When we analyze the United Nations or any international organizations, we can see a restricted representation of Africa in these communities throughout the decades. There will be many reasons like political uncertainties, feeble GDPs, etc. The “Organization for the World” cannot be one of them by overlooking these African states and their interests. Almost every African nation adopted Arabic, English, and French as their official languages even though none of them are of African origin and popularized through colonization.
Some say “Language of World War 2 winners” some are counting the number of speakers, these are the eligibility criteria for making a language official in the UN? Whatever it is, “Swahili” is a well-deserved nominee for the 7th official language
The Swahili language, also known as Kiswahili, is the most spoken, most digitized African language.

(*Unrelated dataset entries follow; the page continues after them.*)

DFT results

With r²SCAN+rVV10, we obtain for the reaction O-H* + Ru(EtCp)2 → O-Ru(EtCp)* + EtCpH (Ru(EtCp)2 = bis(ethylcyclopentadienyl)ruthenium) at a full inhibitor layer of 1,3-diisopropylimidazol-2-ylidene (bound by IiPr + H* → C9H17N2*; 0.7 per nm²) on amorphous SiO2 with 4.1 OH per nm² (1.45 nm² cell) (remark: not checked against measurements; one patch of a glass that a learned potential made; the slab has a lower form) a transition-state energy relative to the separated reactants of 0.97 eV, a transition-state energy relative to the adsorbed state of 1.88 eV, a ΔE, separated reactants → adsorbed products of 0.19 eV and a ΔE$_{r}$ for non-interacting reactants going to non-interacting products of 2.09 eV.

With RPBE on PBEsol geometries, we obtain for Fe on Mo's site at the 1/2⟨111⟩ edge dislocation in Mo in Im-3m (Burgers vector 1/2⟨111⟩, line along ⟨112⟩, glide plane (110), one defect per 7.7 Å of line) (remark: the same calculation in r2SCAN missed its lab check in other metals) a defect–dislocation interaction energy, with attraction counted as positive of 0.88 eV.

With RPBE + defect scattering theory, we obtain for RuSi (ruthenium monosilicide) in Pm$\bar{3}$m (remark: not checked against measurements; may not be converged with the cell's size) a vacancy resistivity per at.% of Ru in excess of stoichiometry, dilute limit, for vacant Si sites of 16.0 μΩ·cm and a vacancy resistivity per at.% of Si in excess of stoichiometry, dilute limit, for vacant Ru sites of 7.74 μΩ·cm.

With r²SCAN+rVV10, we obtain for the Si$_{2}$Cl$_{6}$/monoclinic ZrO$_{2}$($\bar{1}$11) adsorption system, bare surface (coverage 0.75 per nm², reacted: split into Si2Cl4 (on O and Zr) and 2 × Cl (on Zr), 2 Si-Cl bonds opened) (remark: not checked against measurements; other products may be lower) an adsorption energy of the reacted state relative to the gas-phase molecule (negative if exothermic) of -4.25 eV.

With CCSD(T)//ωB97X-D3(BJ), we obtain for gaseous RhMeF2 (name: difluoro(methyl)rhodium) (remark: not checked against measurements) a vertical IE of 10.18 eV, an adiabatic ionisation potential (AIP) of 9.98 eV, a vertical electron affinity (VEA) of 2.48 eV, an adiabatic electron affinity of 2.74 eV and a VDE of the anion of 3.00 eV.

Calculations on V_O with added N near the a-Al$_{2}$O$_{3}$/a-InGaZn$_{4}$O$_{7}$ interface (0.7 Å into the amorphous Al2O3 from interface 1) with TASK (remark: one site in one model; the glass itself may hold the carrier; the same calculation in HSE06 missed its lab check) yield a (0/-1) charge transition level above the VBM of amorphous InGaZn$_{4}$O$_{7}$ of 1.32 eV.

Calculations on adsorbed O$_{2}$ on β-Si$_{3}$N$_{4}$(0001) with surface densities of 6.0 nm⁻² NH$_{2}$ and 6.0 nm⁻² NH (coverage 0.67 per nm², intact) with r²SCAN+rVV10 yield a nearest nonbonded approach of adsorbate O to surface N of 3.24 angstrom and a largest O-O bond length change, adsorbed minus free molecule of 0.001 angstrom.

With rev-vdW-DF2//r²SCAN+rVV10, we obtain for the reaction Al* + 3 F* + pyridine(g) → Al vacancy + AlF3(py)(g) (py = pyridine) at a top Al atom (originally bonded to 3 F and 3 O) on fluorinated α-Al$_{2}$O$_{3}$(0001), θ(F) = 10.2 nm⁻² (in a rebuilt form of the surface, 1.37 nm² cell) (remark: not checked against measurements; the starting site has a lower form; the surface has many rebuilt forms, and lower ones may exist) a net reaction energy per atom removed of 2.19 eV.

With PBE0-D3(BJ), we obtain for the gas-phase reaction MnCp(CO)2(PH3) → MnCp(CO)2 + PH3 a length of the Mn-P bond to the dissociating ligand before dissociation of 2.171 angstrom, a summed Wiberg-Mayer bond order to the departing ligand of 0.64, a relaxed force constant of the cleaved bond, before cleavage of 190 N/m, a Σq_Bader over the atoms of the leaving ligand, reactant state of 0.11 e and an electronic bond dissociation energy without fragment relaxation of 198 kJ/mol.

With PBEsol ΔSCF on r²SCAN+rVV10 geometries, we obtain for a C atom (in C5HF6O2; bonded to 3 F and C; one of 2 alike) of reacted hexafluoroacetylacetone (enol) (split into C5HF6O2 (on Ga) and H (on O)) on a-InGaZnO$_{4}$ with OH coverage of 6.9 nm⁻² (coverage 0.86 per nm²) (remark: its lab check passed, but had no case like this; one small patch, and a learned potential made the glass; the surface is metastable, as it has a lower form; other products may be lower; less sure, as electrons probably drifted into a level that the hole pulls down) a C 1s BE (vs. E$_{vac}$ of the adsorbate-free surface, one-point calibration to experiment) of 297.26 eV.

With harmonic transition-state theory on RPBE//rev-vdW-DF2, we obtain for the surface dissociation step B2(ad) → 2 B(ad) on ruthenium(0001) a log10 k$_{f}$(200 °C) in s⁻¹ of 5.8, a log10 k$_{f}$(300 °C) in s⁻¹ of 7.1, a log10 k$_{f}$(400 °C) in s⁻¹ of 8.0 and a log10 of the reverse rate coefficient in s⁻¹ per surface site at 300 °C, for unit coverages of the reacting species of 8.3.

With harmonic transition-state theory on optB88-vdW//rev-vdW-DF2, we obtain for CH$_{3}$OH(ads) → CH$_{3}$(ads) + OH(ads) on CoSi$_{2}$(111) with Si termination (remark: the same calculation in rev-vdW-DF2 missed its lab check on barriers) a log10 k$_{f}$(200 °C) in s⁻¹ of 4.3, a log10 k$_{f}$(300 °C) in s⁻¹ of 6.0, a log10 k$_{f}$(400 °C) in s⁻¹ of 7.3, a log10 of the reverse rate coefficient in s⁻¹ per surface site at 300 °C, for unit coverages of the reacting species of -6.0 and a log10 of the reactive sticking coefficient at 300 °C of -5.6.

Calculations on Cu at the In position (CuIn) in zinc-blende indium phosphide (in its lowest form at each charge) with DD-r²SCAN yield a defect relaxation volume in charge state -2 at E$_{F}$ = E$_{VBM}$ of -16.9 Å3, a V$_{rel}$ (q = -2, E$_{F}$ = CBM) of -45.0 Å3, a change in formation energy per unit tensile biaxial strain in the (001) plane for charge state -2 with the Fermi level at the valence band maximum of 68 meV/% and a ∂E$_{form}$/∂ε for [110] uniaxial loading with free lateral relaxation, tensile strain positive, charge -2, Fermi energy at the VBM of 34 meV/%.

Calculations on a Zn atom (bonded to 4 O at 1.92 to 2.03 Å) in amorphous In-Ga-Zn-O (In:Ga:Zn = 3:1:1) (defect-free, quenched sample 3) with r2SCAN meta-GGA (remark: such values missed their lab check; a learned potential made the glass; the sign means little, as η is near 1) yield a zinc-67 quadrupolar coupling C_Q of -11.7 MHz and an EFG asymmetry parameter η of 0.96.

With r²SCAN+rVV10, we obtain for PhSH adsorbed on bare W(110) (coverage 0.88 per nm², intact) (remark: this method missed its lab check; at best metastable, as a reacted form is lower in r2SCAN+rVV10) an E$_{ads}$ (negative for stable adsorption) of -3.90 eV.

With rev-vdW-DF2, we obtain for RhCl(CO)$_{2}$* dissociation into RhCl(CO)* and CO* on B-precovered Rh(111) (23.8 B/nm²) (1.01 nm² cell) (remark: the layer has a lower arrangement that the search missed; the barrier may be too high, as the path starts above the reactants' lowest state; the surface itself rearranges; the layer rearranges into a lower form than its reference) a breaking Rh-C bond distance at the TS of 2.66 angstrom, an abs(ν$_{imag}$) at the TS, rigid slab of 90 1/cm, a q$_{Bader}$(ads) at the TS of -0.59 e and a zero-point vibrational energy correction to the forward reaction barrier of 0.01 eV.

It is the official language in Tanzania, Kenya, Uganda, and Rwanda. There are a significant number of Swahili in Burundi, DR Congo, Mozambique, and Comoros. With Swahili’s growing popularity as an African Language, many states in Africa started teaching the language in their schools. Digitalization and Hollywood movies like “The Lion King” helped to promote Swahili’s reach on African diasporas and language lovers around the globe. Presently Swahili language content is gaining popularity in almost every digital language learning platform.
This “Bantu” group language has a lot of loan words from Arabic, English, German, Portuguese, Hindi, and Malay. So it’s considered a very distinct and easily learnable language. While other African languages fail to grow further than an ethnic language; recently, Swahili became one of the “unofficially” popularly used languages in several United Nations bodies. Swahili is also one of the official languages of the African Union, East African Community, and Southern African Development Community.
Many individuals, as well as organizations associated, openly admit that the economics of the United Nations is too ineffective. When adding a new official language, it will be expensive to engage new resources, translators, and language documentation. Payroll for these processes will be the responsibility of the demanding community or state, other demanders like Portugal and India can afford this; but in the case of Swahili, it will be challenging.
Tanzania and Kenya are more related to Swahili than any other state. Being underdeveloped nations, financing for the United Nations will be an added burden for their inadequate economies. Swahili is rising as a Pan-African language, so it would be great if Pan-African funding was issued to support the inclusion of this African language. No doubt there, the addition of Swahili, which will make the United Nations motto more meaningful – “This is your World.”